Josiah Stowell (Stoal) had employed Joe (aka Joseph) to look for treasure. He was the first to see the plates once retrieved from the Hill Cumorah.
In the year 1825 we often saw in that quiet hamlet, Joseph Smith, Jr., the author of the Golden Bible, or the Books of Mormon. He was an inmate of the family of Deacon Isaiah [Josiah] Stowell, who resided some two miles below the village, on the Susquehanna. Mr. Stowell was a man of much force of character, of indomitable will, and well fitted as a pioneer in the unbroken wilderness that this country possessed at the close of the last century. He was one of the Vermont sufferers, who for defective titles, consequent on the forming a new State from a part of Massachusetts, in 1791, received wild lands in Bainbridge. He had been educated in the spirit of orthodox puritanism, and was officially connected with the first Presbyterian church of the town, organized by Rev. Mr. Chapin. He was a very industrious, exemplary man, and by severe labor and frugality had acquired surroundings that excited the envy of many of his less fortunate neighbors. He had at this time grown up sons and daughters to share his prosperity and the honors of his name. (W. D. Purple, “JOSEPH SMITH, the Originator of Mormonism, Historical Reminiscences of the Town of Alton,” Norwich: Chenango Union, May 3, 1877)
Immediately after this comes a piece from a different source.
SnMn3C (No. 221), (100)-oriented surface, slab: large by RPBE (remark: relaxed again into space group R-3m, with a volume 8% smaller than its try's) => adsorption energy of atomic hydrogen at the GGA-RPBE level -0.14 eV, adsorption energy of atomic chlorine at the GGA-RPBE level -1.11 eV, RPBE adsorption energy difference E_ads(H) − E_ads(Cl) 0.97 eV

He says he has never staggered at the foundation of the work, for he knew too much concerning it. If I understood him right he was the first person that took the plates out of your hands the morning you brought them in, and he observed, Blessed is he that sees and believeth, and more blessed is he that believeth without seeing, and he says he has seen and believeth. (Letter written December 19, 1843 by Mrs. Martha Campbell at the request of Josiah Stoal at whose home he was then residing to Joseph Smith at Nauvoo. Original letter in the Church Historian’s Office; B. H. Roberts published an excerpt from the letter in his Comprehensive History of the Church of Jesus Christ of Latter-day Saints, Salt Lake City: Deseret News Press, 1930, I, 98.)